Exit Events Expenses Clause Samples
The Exit Events Expenses clause defines how costs and expenses related to an exit event, such as a sale, merger, or public offering, are handled between the parties involved. Typically, this clause specifies which party is responsible for paying legal, accounting, and transaction-related fees incurred as part of the exit process, and may outline any caps or limitations on reimbursable expenses. Its core function is to allocate financial responsibility for these costs, ensuring transparency and preventing disputes over who bears the burden of expenses when an exit event occurs.
Exit Events Expenses. Subject to the Registration Rights Agreement, each of the Company, MCK, the MCK Members, Echo, and the Echo Shareholders shall bear their own costs and expenses in connection with any Qualified IPO, Qualified MCK Exit or Qualified Echo Sale; provided, that (i) the Company will bear all customary expenses relating to any registration of securities in connection with any Qualified IPO, Qualified Echo Sale or Qualified MCK Exit, and (ii) the Company will bear all expenses of the underwriters and/or other advisors in a Qualified IPO (where such Qualified IPO is structured entirely as a primary issuance of securities).
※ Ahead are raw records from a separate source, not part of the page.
Calculated properties

With DFT-PBEsol, we obtain for Ti<sub>4</sub>W<sub>5</sub> intermetallic (P-3m1, no. 164) (remark: without LO-TO splitting) a highest zone-center phonon frequency of 251 cm-1. With DFT-PBEsol, we obtain for magnesium zinc scandium oxide (MgZnSc<sub>4</sub>O<sub>8</sub>) (R3m, no. 160) an elastic constant C33 of 243.6 GPa, an elastic constant C44 of 56.84 GPa, a Poisson's ratio (Hill average) of 0.317, a longitudinal speed of sound in a polycrystal of 7.893 km/s, a transverse speed of sound in a polycrystal of 4.090 km/s and an elastic Debye temperature of 600.6 K. Calculations on ordered ZnS<sub>0.75</sub>Se<sub>0.25</sub> (P-4m2, no. 115) with DFT-PBEsol yield a volume of 20.0 Å³/atom. With r2SCAN+SOC, we obtain for Cu6SnWSeS7 (R3m) a formation energy of -0.49 eV/atom.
First-principles data

- orthorhombic Li2PbMoSe4 (Pmm2), P = 2 GPa: PBEsol unit cell dimension a 3.819 Å, b-axis lattice constant 5.161 Å, unit cell dimension c 8.418 Å, density 6.335 g/cm^3, average nearest-neighbor distance 2.587 Å, Mo-site bond length averaged over the 6 nearest neighbours 2.566 Å
- tetragonal PbTi2SnO6 (P4/mmm): LDA heat of formation -2.63 eV per atom
- HfO2 (C2/m), +1.6% biaxial strain in the (100) plane: vdW-DF2 reciprocal of the direction-averaged inverse hole effective mass 3.972 mₑ, elastic strain energy 5.850 meV per atom, mean biaxial stress (tension positive) 3.776 GPa
- rhombohedral Hg2AsBr (R3m): LDA DOS near E_F (about ±0.2 eV) 0.152 states/eV per atom, shear modulus (VRH average) 5.09 GPa, Hill Young's modulus E_H 14.59 GPa, stiffness matrix element C11 65.01 GPa, stiffness matrix element C12 50.03 GPa, stiffness matrix element C13 17.64 GPa
- tetragonal LaTaO4 (P-4m2): r2SCAN calculated energy band gap 2.41 eV
- tetragonal ordered Sr0.5Ca0.5HfO3 (P4/mmm): HSE06 calculated E_g (direct) 5.661 eV
- hexagonal ordered W0.5Mo0.5Se2 (P-6m2), (0001) in-plane biaxial strain of +2.4%: GW (G0W0 from PBE) calculated energy band gap 1.11 eV [measured: W0.5Mo0.5Se2 (monolayer, P63/mmc): optical gap = 1.57 eV (monolayer, 300 K, photoluminescence)]
- C (Fd-3m): rev-vdW-DF2 total-energy difference E − E_R-3m 40.82 meV per atom
- orthorhombic AlB2N3 (Imm2), applied [010]–[001] shear of +1.5%: mBJ m_e* 0.43 mₑ
- tetragonal PbZrO3 (P4mm), (001) in-plane biaxial strain of -0.75%: LDA calculated energy band gap 2.14 eV
- NiCr2O4 (Fd-3m): HSE06 largest atomic spin magnetic moment 2.435 μ_B [measured: NiCr2O4 (Fddd): ordered moment = 1.83 μB (for Ni, 2 K, neutron powder diffraction)]
- 4H-ZnS (P63mc), started as P63mc: Stillinger-Weber (force field) bulk elastic modulus 80 GPa [measured: ZnS (cubic, F-43m): bulk modulus = 77.1 GPa]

Computed values

GGA-PBEsol gives ordered Hf0.25Zr0.25Ti0.5NbGe in Amm2 (under 16 GPa pressure) a theoretical electronic band gap of 0.00 eV.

Ba₂ZnAs₂ (Ibam), Ba/Zn site exchange, charge: 0; r2SCAN+rVV10 (remark: ends as another defect, in which an exchanged atom lies far from the site that it was given); antisite pair formation energy (nearby sites) 3.48 eV
MoAs2O7 (P21/c); hybrid DFT (HSE06); computed monolayer energy gap 4.22 eV
HfSiO4 (I41/amd), Ti on Hf's site next to Y on Hf's site; PBE0; E_bind (positive means attraction) for (Ti_Hf–Y_Hf)• formed from Ti_Hf• + Y_Hf× 0.53 eV; E_bind (positive means attraction) for (Ti_Hf–Y_Hf)× formed from Ti_Hf× + Y_Hf× 0.20 eV; E_bind (positive means attraction) for (Ti_Hf–Y_Hf)′ formed from Ti_Hf× + Y_Hf′ 0.02 eV; E_bind (positive means attraction) for (Ti_Hf–Y_Hf)′′ formed from Ti_Hf′ + Y_Hf′ -0.32 eV; E_bind (positive means attraction) for (Ti_Hf–Y_Hf)′′′ formed from Ti_Hf′′ + Y_Hf′ -0.65 eV
BaCaFe₄O₈ (P-31m), (10-10) surface, outermost layer Fe₂O₃, subsurface Fe₂O₃, from the bulk band edges; r2SCAN+U; electron affinity χ 3.83 eV
Ge₃SeS₂ (P2₁/m), V_S, reduced coordinates (0.73, 0.25, 0.95), position 2e; hybrid DFT (HSE06) (remark: further charges may be stable); transition level (2+/0) above E_v 0.42 eV; transition level (2+/0) below E_c 0.47 eV; transition level (0/2-) above E_v 0.61 eV; transition level (0/2-) below E_c 0.29 eV
AlB2-type ytterbium diboride, (0001) surface, outermost layer Yb, subsurface 2 B; DFT (r2SCAN); E_vac − E_F 3.81 eV
BeB2C2 (Pmmn), (011) surface, ending in 2 C over Be; DFT (r2SCAN); energy of occupied surface states above the valence band maximum 0.29 eV; isotropic part of the surface stress tensor (positive for tension) 1.7 N/m
K₄GeSe₄ (P-43n), Se_Ge, Wyckoff position 2a (0, 0, 0); r2SCAN+rVV10 with HSE06 band edges; emission FWHM at 300 K for hole capture in charge state -1 0.54 eV
MnFe₂Ge₂ (Pmma), (101) surface, outermost layer half a plane of Ge, subsurface MnFe and, on the other side, outermost layer half a plane of Ge, subsurface Ge and Fe; DFT (r2SCAN); mean surface energy γ 1.51 J m⁻²; mean direction-averaged surface stress (tensile positive) 0.8 N/m
Li₈N₂Se (I4₁md), Si_N; hybrid DFT (HSE06) (remark: further charges may be stable); transition level (3+/0) above E_v 1.47 eV; transition level (3+/0) below E_c 1.54 eV; acceptor level (0/-) above E_v 2.10 eV; acceptor level (0/-) below E_c 0.90 eV
TiO2-II (Pbcn), Si on Ti's site; r2SCAN with HSE06 band edges; PL band width W(300 K) for electron capture by the +1 state 0.64 eV
Ca₂MgCrN₄ (Pmn2₁), (010) surface, outermost layer Ca₂N₂, subsurface MgCr; DFT (r2SCAN); computed surface band gap 1.62 eV
GaO (gallium monoxide) (P4₁2₁2), (100) surface, outermost layer GaO, subsurface Ga; DFT (r2SCAN); change in distance of the outermost O atoms from the slab midplane on relaxation -0.31 Å; change in distance of the outermost Ga atoms from the slab midplane on relaxation -0.93 Å
BeCdGe2P4 (I-4), Mn on Ge's site, site 2d at 0 0.5 0.75; r2SCAN with HSE06 band edges; unpaired electron count at charge +1 2; unpaired electron count at charge 0 3; unpaired electron count at charge -1 4; unpaired electron count at charge -2 5
YP₅ (yttrium pentaphosphide) (P2₁/m), (10-1) surface, outermost layer 2 P, subsurface YP₂, from the bulk band edges; DFT (r2SCAN); electron affinity χ 5.30 eV
LaCrOS₂ (Pnma), (100) surface, outermost layer S, subsurface Cr, from the bulk band edges; hybrid DFT (HSE06); VBM depth below vacuum 5.76 eV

Exit Events Expenses. Subject to the terms of the Registration Rights Agreement, the Company shall bear all costs and expenses in connection with any Qualified IPO, including all customary expenses relating to any registration of securities in connection with any Qualified IPO and all expenses of the underwriters or other advisors in a Qualified IPO, and shall reimburse each Initial Member for any reasonable and documented third-party costs and expenses incurred by such Initial Member relating thereto.